Germany’s overhaul far from complete after Spain demolition
Manager Joachim Löw will remain in the job for rescheduled Euros, says Oliver Bierhoff
Head coach Joachim Löw and assistant coach Marcus Sorg of Germany during the Uefa Nations League group stage match loss to Spain. Photo: Fran Santiago/Getty Images
Germany, planning to have an overhauled and tournament-ready team at next year’s European soccer championships, are running out of time, with coach Joachim Löw’s changes so far failing to deliver.
A 6-0 demolition by Spain on Tuesday was their heaviest defeat in almost 90 years and only added to their fluctuating form in recent months.
Löw brushed the defeat off as a “disastrous day” but the coach, in his 14th year in charge, has now seen his team exit in the first round of a tournament for the third straight time.
Winners of the 2014 World Cup, Germany crashed out in the tournament group stage four years later. They were then relegated from the Nations League competition a few months later after failing to win a single game and eventually stayed up only thanks to a rule change.

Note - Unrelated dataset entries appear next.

Estimated by a model fitted to DFT

the V-terminated V3Si(111)/Cr(110) interface was studied in ML-predicted r2SCAN+rVV10 (remark: this method has passed no lab check, and failed one on pairs that react), where its reversible work per unit area to separate the interface into two free surfaces equals 4.14 J/m2.
ScS(100) (Fm-3m) on a TaSb2(10-1) (C2/m) substrate was studied in ML-predicted r2SCAN+rVV10, where its work per unit area to separate the interface into two free surfaces equals 1.1 J/m2.
Within ML-predicted r2SCAN+rVV10, Mo3Te4(10-11) (R-3) on a Pb(100) (Fm-3m) substrate is found to have a work per unit area to separate the interface into two free surfaces of 0.7 J/m2.
Sc2Se3(001) (Fddd) on a Cu2GeSe3(010) (Cc) substrate was studied in ML-predicted r2SCAN+rVV10, where its work per unit area to separate the interface into two free surfaces equals 1 J/m2.
Pm-3m LaCd(110) on Im-3m Ta(100) was studied in ML-predicted r2SCAN+rVV10, where its work per unit area to separate the interface into two free surfaces equals 2.76 J/m2.
Within ML-predicted r2SCAN+rVV10, Ta(111) (Im-3m) on an AgCuS(001) (Cmcm) substrate (remark: this method failed a lab check: work of separation) is found to have a work per unit area to separate the interface into two free surfaces of 3.81 J/m2.
P4/nmm Ta2Se(001) on R-3m PtCoO2(01-12) was studied in ML-predicted r2SCAN+rVV10, where its work per unit area to separate the interface into two free surfaces equals 0.68 J/m2.
Within ML-predicted r2SCAN+rVV10, I4/m Ta4N5(001) on Fm-3m Rh(111) is found to have a work per unit area to separate the interface into two free surfaces of 3.77 J/m2.
Sr(10-11) (P63/mmc) on a CrB(010) (Cmcm) substrate was studied in ML-predicted r2SCAN+rVV10, where its work per unit area to separate the interface into two free surfaces equals 2.14 J/m2.
Os(0001) (P63/mmc) on a RuAl2(001) (Fddd) substrate was studied in ML-predicted r2SCAN+rVV10 (remark: this method failed a lab check: work of separation), where its work per unit area to separate the interface into two free surfaces equals 4.92 J/m2.
Within ML-predicted r2SCAN+rVV10, TcP3(100) (Pnma) on a K3OI(110) (Pm-3m) substrate is found to have a work per unit area to separate the interface into two free surfaces of 0.46 J/m2.
Within ML-predicted r2SCAN+rVV10, TiAl(101) (P4/mmm) on a Ni2B(101) (I4/mcm) substrate is found to have a work per unit area to separate the interface into two free surfaces of 4.51 J/m2.
Within ML-predicted r2SCAN+rVV10, Zr2Si(001) (I4/mcm) on an InGaSb2(100) (P-4m2) [zincblende (110)] substrate (remark: this method failed a lab check: work of separation) is found to have a work per unit area to separate the interface into two free surfaces of 2.34 J/m2.
Within ML-predicted r2SCAN+rVV10, CaAg(010) (Cmcm) on a Mg2Sn(111) (Fm-3m) substrate (remark: this method failed a lab check: work of separation) is found to have a work per unit area to separate the interface into two free surfaces of 1.1 J/m2.
Within ML-predicted r2SCAN+rVV10, ThTe(111) (Pm-3m) on a MoO2(100) (P21/c) substrate is found to have a work per unit area to separate the interface into two free surfaces of 2.78 J/m2.
Within ML-predicted r2SCAN+rVV10, LiPb(10-11) (R-3m) on an In(001) (I4/mmm) substrate is found to have a work per unit area to separate the interface into two free surfaces of 0.97 J/m2.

Machine-learning estimates, not calculations

P6_3/mmc Os(0001)/Fm-3m GeTe(111) was studied in ML-r2SCAN+rVV10 (remark: this method failed a lab check: work of separation), where its work of separation equals 1.92 J/m².
Within ML-r2SCAN+rVV10, Pbcm CaNb2O4(100)/P4/nmm SnO(001) is found to have a work of separation of 0.8 J/m².
Within ML-r2SCAN+rVV10, Pbcn V2C(110)/P6_3/mmc V2AlC(0001) is found to have a work of separation of 4.89 J/m².
Within ML-r2SCAN+rVV10, P2_1/m HfTe3(001)/I4/mcm Mo2B(211) is found to have a work of separation of 1.86 J/m².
These calculated values have been blurred a little, so none is exact

We ran approximate DFT-HSE06 on a Ga–Zn defect pair (Ga_Sn–Zn_Sn) in tetragonal rutile stannic oxide (remark: the host may rearrange around Ga_Sn–Zn_Sn(-1)) and found that its (-1/-2) thermodynamic transition level below the conduction band edge is 1.27 eV.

Machine-learning estimates, not calculations

Crystal & System & Method & Remark & Result \\
\hline
In0.5Ga0.5As, with In and Ga in alternate (001) planes (the real alloy is mostly random) & first-neighbour pair formed by the V_Ga defect and one Na atom in place of a host In atom & estimated HSE06 & shallow levels aren't counted & transition level below conduction band (-1/-2) 0.12 eV \\
Hf0.5Zr0.5O2 in hafnia's polar orthorhombic form, with Hf and Zr in alternate (001) planes & Ag at a Zr site paired with Ti replacing a Hf atom & ML-predicted HSE06 & shallow levels aren't counted & +1/0 ionization level above the VBM 0.6 eV \\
Estimated by a model fitted to DFT

{"formula": "SiC", "sg": "P63mc", "case": "Sn migration by the interstitial mechanism, 4H, charge +1", "xc": "ML-HSE06", "activation energy for migration [eV]": 3.12}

Estimated by a model fitted to DFT

Q: What does ML-predicted r2SCAN give for interstitial palladium (Pd_i) diffusion in wurtzite aluminium nitride (q = +2)?
A: The migration barrier is 1.61 eV.

Q: What does ML-predicted HSE06 give for a manganese–molybdenum defect pair (Mn_i–Mo_In) in bixbyite diindium trioxide (space group No. 206) (remark: shallow levels aren't counted)?
A: The (4+/3+) charge transition level above the VBM is 1.15 eV.

Q: What does ML-predicted HSE06 give for a tungsten–iodine defect pair (W_Hf–I_O) in baddeleyite-type hafnium(IV) oxide?
A: The binding energy of the complex (energy released on pairing) for I_O^{3+} + W_Hf^{2+} ⇌ (I_O-W_Hf)^{5+} is -0.97 eV.

Task: estimate the ML-estimated HSE06 result for a carbon–palladium defect pair (C_i–Pd_Si) in diamond cubic elemental silicon (space group No. 227).
Answer: binding energy of the complex (energy released on pairing) for Fermi energy at the valence band edge 1.04 eV

Q: What does ML-HSE06 give for a germanium–aluminum defect pair (Ge_Si–Al_C) in 4H-carborundum?
A: The binding energy of the complex (energy released on pairing) for neutral pair from neutral constituents is 0.14 eV.

Task: estimate the surrogate HSE06 result for an yttrium–copper defect pair (Y_Zr–Cu_Zr) in zircon-type ZrSiO4 (remark: shallow levels aren't counted).
Answer: (3−/4−) charge transition level above the VBM 3.82 eV

Task: estimate the surrogate HSE06 result for a defect pair of a vanadium interstitial defect and a tellurium dopant on an oxygen site in monoclinic gallium sesquioxide (remark: shallow levels aren't counted).
Answer: (+/0) charge transition level above the VBM 3.92 eV

Task: estimate the estimated HSE06 result for a carbon–phosphorus defect pair (C_i–P_Si) in zincblende SiGe (space group No. 216) (ordered alloy) (remark: shallow levels aren't counted).
Answer: (0/−) charge transition level above the VBM 0.63 eV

Estimates for ideal, clean interfaces

According to ML-r²SCAN+rVV10, the Sr₃BiN(110)/SrBi₂O₄(100) interface has a work of separation W_sep of 0.54 J m⁻².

Estimates for ideal, clean interfaces

| crystal | functional | remark | ideal work of separation [J/m^2] |
|---|---|---|---|
| cubic HfC(100) on top of orthorhombic BaBr₂(100) | ML-estimated r2SCAN+rVV10 | this method failed a lab check: work of separation | 0.42 |
| Fm-3m HfB12(100) on Pnma MoGe2(101) | ML-estimated r2SCAN+rVV10 | - | 2.89 |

Estimated by a model fitted to DFT

Calculations on Sc at a site normally held by Al in the first coordination shell of an interstitial Cr atom in wurtzite AlN with ML-predicted HSE06 yield a binding energy at E_F = mid-gap of 0.33 eV.
With surrogate HSE06, we obtain for a complex of substitutional In on the Ga sublattice and a Cu atom at an interstitial site in wurtzite GaN (P63mc) a binding energy with pair and constituents neutral of 0.1 eV.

Surrogate-model predictions

a P-3m1 Sc2C(0001)/I4/m Ti5Te4(100) stack was studied in estimated r2SCAN+rVV10, where its work of separation equals 1.2 J/m².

That exit prompted the start of Löw’s overhaul as he dropped several world champions – including Thomas Mueller, Jerome Boateng and Mats Hummels - in favour of younger players.
But their loss to Spain meant they are again out of the Nations League competition from the group stage.
“We saw today that we are not as far down the road as we had hoped to be,” Löw said of his team’s dismal performance against the Spaniards.
“After the first goal we just gave up being organised. That was deadly. We charged out and just opened up all the spaces. We forgot about our game plan and just ran around out there.”
With falling TV figures, mounting criticism and Löw’s refusal to recall Boateng and Thomas Mueller, who won five titles this year with Bayern Munich, and Hummels, the coach has worked himself in a corner.
Germany will next play again in March before a few more warm-up matches prior to the tournament start in June.
With a large pool of players to chose from but without a finetuned core of starting players, the overhaul that started in 2018, is still largely a construction site seven months before the tournament.
“I have faith in my players,” Löw said. “Now our responsibility is to question everything and question ourselves as well. We have to draw the right conclusions.”
However, Löw is not in danger of losing his job, national team director Oliver Bierhoff has said.
Germany have hit a rough patch this year, winning only three of their last eight matches, but Bierhoff said Löw would remain in charge at least until the Euros next year.
When asked if Loew would remain the coach until next year’s Euros, Bierhoff told ARD TV: “Absolutely, yes. This game changes nothing. We still trust Joachim Löw, no doubt about that.
“With the national team, you have to think and analyse from tournament to tournament. We want to achieve the maximum at next year’s Euros.”